Venting in depth for the first time about official prying into his personal phone records, TMZ editor Harvey Levin tonight called it an illegal abuse of power — "a brutal assault on freedom of the press" — for the Los Angeles County Sheriff's Office to obtain a search warrant after the department felt embarrassed by TMZ's scoops on the 2006 arrest of Mel Gibson. At the time, the sheriff's department told the media that Gibson was booked without incident. TMZ, however, reported — accurately — that Gibson had become abusive and profane, and more significantly that the arresting deputy was ordered to lie on the arrest report.

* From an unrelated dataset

{"formula": "clean W(110) surface", "case": "reaction aniline → NHPh* + H* (by N-H scission), 1.13 nm² cell, gas at 10 Pa", "xc": "transition-state theory on r2SCAN+rVV10", "remark": "this method missed its lab check on sticking probabilities", "Arrhenius activation energy of the surface reaction starting from the adsorbed state at 250 °C [eV]": 0.76, "base-10 logarithm of the Arrhenius A factor for reaction from the adsorbed precursor state in s⁻¹ at 250 °C": 13.5, "log k (base 10, k in s⁻¹) for the surface reaction from the adsorbed state at 250 °C": 6.2, "lg(k_rev/s⁻¹), T = 250 °C": 2.2, "log10 of the reactive sticking coefficient at 250 °C": 0.0}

The sheriffs' dishonesty then "was indefensible, it was corrupt," Levin told the Radio & Television News Association, whose members met tonight at UCLA. But then, Levin said, he was stunned and outraged to learn this month, from the L.A. Times, that the sheriff got his phone records to pursue an internal investigation into the deputy. Levin suggested, ominously, that he has information indicating it has become standard procedure for the sheriff's office to get reporters' phone records.

It breaks federal law, it breaks state law...I have reason now to believe they have done it again...to reporters. This is like Chinatown. It is disgusting...

We have met with lawyers and we are charting our course of action. This is not going to go away [and] I can only imagine the Pandora's Box that will open up....

We are going to fight...it's just stunning this can happen in 2009....This really caught us off guard. We didn't have an inkling. It's taken a week to get our bearings.

Levin said, by the way, that the sheriff has not tried to argue that he isn't a journalist or that TMZ isn't a bona fide news organization. "TMZ has broken thousands of stories in four years," Levin said. He called on the RTNA to protest the action, and the group gave him a big round of applause. "It's an attack on the media and it's our job to call them on it," said Jose Rios, VP for news at Fox 11, who was on a panel with Levin.